Digital technology has made it easier for photographers to add effects to their images with a touch of a button. For anyone who has read my previous posts, you’ll know that I’m not the biggest fan of heavy editing. I am a strong advocate for capturing an image right in camera, and only using editing tools to complement the image.

Lens flares are one photography feature that can easily be manipulated through editing. They’re caused by the sun entering the lens, hitting the sensor directly and scattering the light across the frame in different shapes, and they’re found most often in backlit photos. Being that the sun is generally too bright, the best time to shoot them is in the early morning or late afternoon. They are created naturally depending on how you compose a photo and where the light source is, and can be unwanted or an intentional effect. Flare used to be considered a technical error but is fast becoming a feature used by lots of professional photographers.

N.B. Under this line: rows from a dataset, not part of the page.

{"formula": "As5La6Se", "sg": "C2/m", "case": "temperature: 1800", "xc": "PET-MAD", "CTE anisotropy Δα (max − min over a, b and c) between 300 K and 1800 K, from MD using a universal MLIP [×10⁻⁶ K⁻¹]": 0.3}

Computed values

Compound & Space group & System & Functional & Remark & Initial-state Hf 4f binding-energy shift from the perfect crystal (one atom 2.7 Å from the defect's centre) [eV] & Initial-state Hf 4f binding-energy shift from the perfect crystal (one atom 3.1 Å from the defect's centre) [eV] \\
\hline
monoclinic HfO₂ & P2₁/c & Oᵢ-Zr_Hf, 0 charge state, on the oxygen site with 3 hafnium neighbors between 2.04 and 2.14 Å & r²SCAN & such values missed their lab check, which had only other elements; the frozen core may make Hf's shifts 10 to 20% too large & 0.27 & 0.20 \\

According to HSE06, AuScO2 (space group R-3m) has a CBM effective mass of 0.37 m_e. According to SevenNet-l3i5 (machine-learned potential), CaTaNO2 (space group P4mm) (remark: without LO-TO splitting) has a top zone-centre optical mode of 760 cm^-1. At the PET-MAD-S 1.6 (machine-learned potential) level, In2BP2As (space group Cm, monoclinic) shows a B_0 of 80 GPa. According to LAK, Ni2Pd3RuSi3 (space group Amm2, orthorhombic) (remark: doubtful: it includes the strain energy of another functional's geometry) has a ΔH_f of -0.44 eV per atom. According to AM05, Ni3PdTi2HfP4 (space group Pm, monoclinic) (+1% biaxial strain in the (001) plane) has a DOS within ~0.4 eV of E_F of 0.395 states/eV per atom. At the HSE06 level, Sn3Pd2Ag6Sb (space group Pmm2, orthorhombic) shows a ΔH_f of 0.13 eV per atom. According to r2SCAN, Pt5Cu2Ni (space group R-3m) has a DOS within ~0.2 eV of E_F of 0.887 states/eV per atom, a spin polarization P close to the Fermi level of -20.69 % and a maximum site-projected spin moment of 1.063 μ_B. At the PBEsol level, AuZrP2 (space group P4/nmm) (on the lattice of CuZrP2) shows a DOS within ~0.2 eV of E_F of 0.349 states/eV per atom. According to HSE06, Hg3SnS4 (space group P-43m, cubic) (+1% biaxial strain in the (001) plane) (remark: doubtful) has a CBM effective mass of 0.32 m_e. According to rVV10, WVS2Se2 (space group P-3m1, trigonal) has a DOS within ~0.4 eV of E_F of 0.270 states/eV per atom, a spin polarization P close to the Fermi level of -33.65 %, a G_Hill of 30.48 GPa, a polycrystalline Young's modulus (Hill) of 76.55 GPa, a single-crystal elastic constant C11 of 175.2 GPa and a single-crystal elastic constant C12 of 46.87 GPa. At the r2SCAN level, Al3Cu2 (space group P-3m1, trigonal) (+0.8% uniaxial strain along [1-100]) shows an average lateral strain of -0.228 %. According to PBEsol, HfZrB (space group P21/m) (P21/m order with 54% unlike pairs) has a DOS within ~0.4 eV of E_F of 0.626 states/eV per atom and a relative energy E_rel (reference: P2/m ordering) of 2.119 meV/atom. According to LDA, Ca5Se2I6 (space group C2/m, monoclinic) has a computed E_g^dir of 2.599 eV. According to r2SCAN, tetragonal trizinc diphosphide (at 15 GPa) has a computed energy gap of 0.57 eV. Experimentally, Zn3P2 (P42/nmc) at ambient pressure has a band gap of 1.51 eV (300 K). According to HISS, CsGeBiBr6 (space group P312) has a lowest optical phonon frequency at Γ (imaginary shown as negative) of -53.88 cm^-1. At the HSE06+D3(BJ) level, C2H8IN (space group C2/m, monoclinic) (at 4.5 GPa) shows an atomic volume of 8.9 Å3/atom. At the mBJ level, NiRb2Cl5 (space group I4mm, tetragonal) shows a direction-averaged hole mass m_h (harmonic mean) of 2.247 m_e and a maximum site-projected spin moment of 1.155 μ_B. At the SevenNet-l3i5 (machine-learned potential) level, Ag2CuPO4 (space group P1) (-1.6% uniaxial strain along [001]) shows an atomic volume of 13.3 Å3/atom. According to PET-OMAD-S (machine-learned potential), Hg2CdMgSe4 (space group Pmm2, orthorhombic) has an atomic volume of 27.9 Å3/atom. According to r2SCAN+D3(BJ), Cu2AsCl (space group P3m1) has a DOS within ~0.2 eV of E_F of 0.388 states/eV per atom and a Fermi velocity averaged over the Fermi surface of 4.822 10⁵ m/s. At the r2SCAN level, WVTa2C3 (space group Cm, monoclinic) shows an average nearest-neighbor distance at the 4-coordinate W site of 2.126 Å. At the MN15-L level, CoPt2Mo (space group Cmcm, orthorhombic) shows a computed energy gap of 0.00 eV. At the PET-OMAD-S (machine-learned potential) level, In2PAs (space group Pm, monoclinic) shows an atomic volume of 26.8 Å3/atom. At the HSE06 level, Nb5Se4 (space group I4/m, tetragonal) shows a DOS within ~0.2 eV of E_F of 0.385 states/eV per atom.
DFT results

Y2CoRu3P4 [C222], -1% biaxial strain in the (001) plane by DFT-PBEsol -> volume per atom 15 Å^3/atom
V3HfC2N2 [P3m1] by MACE-MPA-0 (machine-learned potential) -> volume per atom 10 Å^3/atom
PdMo8 [I4/mmm] by DFT (r2SCAN) -> volume per atom 16 Å^3/atom
MgBiSbF12 [P1] by r2SCAN+D3(BJ) -> volume per atom 13 Å^3/atom
ordered ZnS0.25Se0.75 [I-42m], uniaxially strained by +1% along [001] by r2SCAN+rVV10+SOC -> volume per atom 22 Å^3/atom
AlB2-type MgB2 [P6/mmm] by LAK -> volume per atom 9 Å^3/atom [experimental value: volume 9.68 Å³/atom (diffraction)]
InZr2N [R-3m] by DFT-PBEsol -> volume per atom 17 Å^3/atom
ordered Mg0.4Hg0.2Zn0.4S [I-4m2], pressurized to 1.5 GPa by MACE-MPA-0 (machine-learned potential) -> volume per atom 22 Å^3/atom
ordered Ba0.5Ca0.5Ge2O5 [P1] by SevenNet-l3i5+D3(BJ) (machine-learned potential) -> volume per atom 12 Å^3/atom
TaZr2HfN4 [P3m1] by DFT-PBEsol -> volume per atom 11 Å^3/atom
Co2ZrLaSi2 [P-3m1], biaxially strained by -2% in the (0001) plane by SevenNet-l3i5 (machine-learned potential) -> volume per atom 17 Å^3/atom
trigonal Se [P3121], biaxially strained by +4.5% in the (0001) plane by DFT (LDA) (remark: doubtful: it relaxed to a cell whose proportions differ from the given one's by over 8%) -> volume per atom 24 Å^3/atom [experimental value: unstrained Se (P3121): volume 27.26 Å³/atom (diffraction)]
NbSi5C6 [P3m1] by DFT (r2SCAN) -> volume per atom 11 Å^3/atom
TaV2TiC4 [R3m] by DFT-PBEsol -> volume per atom 10 Å^3/atom
BeCd3S2Se2 [R3m] by r2SCAN+D3(BJ)-ATM -> volume per atom 24 Å^3/atom
Al2Ga3AsN2P2 [Cm] by DFT-PBEsol -> volume per atom 16 Å^3/atom
MoAl [Cmcm] by HISS -> volume per atom 15 Å^3/atom
cadmoselite (CdSe), pressurized to 4 GPa by DFT-PBEsol -> volume per atom 26 Å^3/atom [experimental value: CdSe (P63mc) at ambient pressure: volume 28.05 Å³/atom (diffraction)]
SC16 GaAs by r2SCAN50 -> volume per atom 20 Å^3/atom [experimental value: GaAs (F-43m): volume 22.59 Å³/atom (diffraction)]
Co3N [P-6m2] by DFT-PBEsol -> volume per atom 9 Å^3/atom
Cu4PtCoSc6 [C2/m] by hybrid DFT (HSE06) -> volume per atom 17 Å^3/atom
ordered Mg0.2Cd0.8Se [I-4m2] by DFT-PBEsol -> volume per atom 28 Å^3/atom
WSSe [R3m] by r2SCAN+D3(BJ) -> volume per atom 19 Å^3/atom
Cd2MgSeSTe [Cm] by DFT (r2SCAN) -> volume per atom 29 Å^3/atom
GaAl3As2BiSb [Cm] by PBEsol+D3(BJ) -> volume per atom 26 Å^3/atom
Al3LuO6 [R3] by DFT-PBEsol -> volume per atom 10 Å^3/atom
Ca4TeSI2 [P2/m] by PET-OMat-S (machine-learned potential) -> volume per atom 31 Å^3/atom
TaCrSrBaO6 [F-43m] by TM (remark: not the ground state) -> volume per atom 13 Å^3/atom
Mg3SiO [Pm-3m] by DFT (r2SCAN) -> volume per atom 15 Å^3/atom
ordered Cd0.75Mg0.25S0.25Te0.75 [P3m1] by PET-MAD-S 1.6+D3(BJ) (machine-learned potential) -> volume per atom 32 Å^3/atom
PtS2 [P63mc] by DFT (LDA) -> volume per atom 18 Å^3/atom [experimental value: PtS2 (P-3m1): volume 18.26 Å³/atom (diffraction)]
Sn2ZnO5 [Cmcm] by DFT-PBEsol -> volume per atom 13 Å^3/atom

PBE+D3(BJ) predicts that a 2D sheet of titanium sulfide TiS2 (space group P-3m1) (3-layer slab) has a mean nearest-neighbour (NN) spacing of 2.412 angstrom, a distance between the outermost atomic planes of 14.02 angstrom and an average layer spacing d_avg of 5.573 angstrom.
PBEsol predicts that a (110) slab of intermetallic Li3Ag (space group Fm-3m) (thickness t = 6.8 Å) has a mean nearest-neighbour (NN) spacing of 2.685 angstrom, a vertical distance between the film's topmost and bottommost nuclei of 4.632 angstrom and a min. internuclear distance of 2.608 angstrom.
PBEsol gives the (110) surface of chalcopyrite ZnSnP2 (space group I-42d) (4.0 Å film) a mean nearest-neighbour (NN) spacing of 2.355 angstrom, a vertical distance between the film's topmost and bottommost nuclei of 2.567 angstrom and a min. internuclear distance of 2.301 angstrom.
PBEsol predicts that a (11-20) slab of indium gallium aluminum arsenide In3GaAlAs5 (space group R3m) (thickness t = 8.4 Å) has a mean nearest-neighbour (NN) spacing of 2.515 angstrom, a vertical distance between the film's topmost and bottommost nuclei of 7.127 angstrom and a min. internuclear distance of 2.435 angstrom.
First-principles data

Crystal & Symmetry & Theory & Result \\
\hline
Ba$_2$F$_{11}$V$_2$Y & P3$_2$ & r²SCAN+U & m$_e$* (∥ ab) 0.72 m0; c-axis electron effective mass 0.75 m0 \\
K$_3$La$_2$Se$_6$Y & C2/m & r²SCAN+rVV10 & electron mass parallel to the b-axis 0.59 m0; effective electron mass at 5° to the a direction 0.60 m0; m$_e$* at 5° from the ab-plane normal 0.71 m0 \\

However, flare can also be haphazardly added into images in post-production without knowing the principles behind a flare. This most often results in photographs with flares that may look realistic to the untrained eye but are actually scientifically impossible (such as flares originating from the opposite direction of the light source). It’s better to try and capture flares while shooting, but there are several different types of flare and different techniques need to be used for each one. I would recommend using a DSLR if you’re trying to capture flares as this gives your greater flexibility when it comes to adjusting the settings to achieve your desired effect.

Star Bursts

Image taken by Bruce Franklin

Star bursts are created by a small source of light or a light coming from one location that is brighter than everything else in your image. This is usually achieved by obscuring the source of light through different elements in your composition. For example, when shooting in an open field, trees (and their leaves, branches and trunks) are the best elements to use to obscure the sun. Once you’ve gotten the right composition, stand in a spot where the sun is directly behind your chosen tree. Reposition yourself until the sun is just beginning to peek out from behind the tree and click. A narrow aperture setting such as f/22 closes down the blades inside the lens which results in a very small opening for the light to pass through. This means that the light that enters in actually takes on the shape of a star. Shooting with your camera in aperture-priority mode will allow you to focus on the aperture while letting the camera do the rest of the work for the other settings.

Haze and Streaks

Sun haze gives a light, airy, summery, almost dreamlike vibe to an image. Haze happens when the light source is much brighter than the rest of the elements in the image which results in a general reduction in contrast. In simple terms, the image appears glowy and diffused, with very few shadows, and light “streaking” across the frame. Unlike shooting star bursts, you’ll need to open up your aperture to f/8 or even wider if you want to capture this type of lens flare, though. Just be careful the entire image doesn’t appear overexposed though, like the photo below. This type of flare is called veiling glare, because it’s so strong that it obscures the subject.

At night, this effect can also be achieved with street lamps or fairy lights, like in the image below. One difference between shooting haze and star bursts is because these artificial light sources are not as strong as the sun, there is no need to partially obscure them.

Image taken by Sam Lee


In technical terms, ghosting occurs when the reflected light is close to the focal plane which is the area of the photograph that is sharp in focus (which can be shallow or wide, depending on the aperture you are using). This makes it different from ordinary lens flare because these reflections are more distinct and defined in the final image. Ghosting often manifests as circular artifacts/orbs in different sizes, shapes and colors, like in the photo below. These were often mistaken for ghosts before camera technology was fully understood, hence the name.

Since the source of light will be reflecting off multiple elements within your camera lens, thing such as dust particles and smudges on the lens glass and sensor will be more obvious with this type of flare, compared to a normally lit photograph.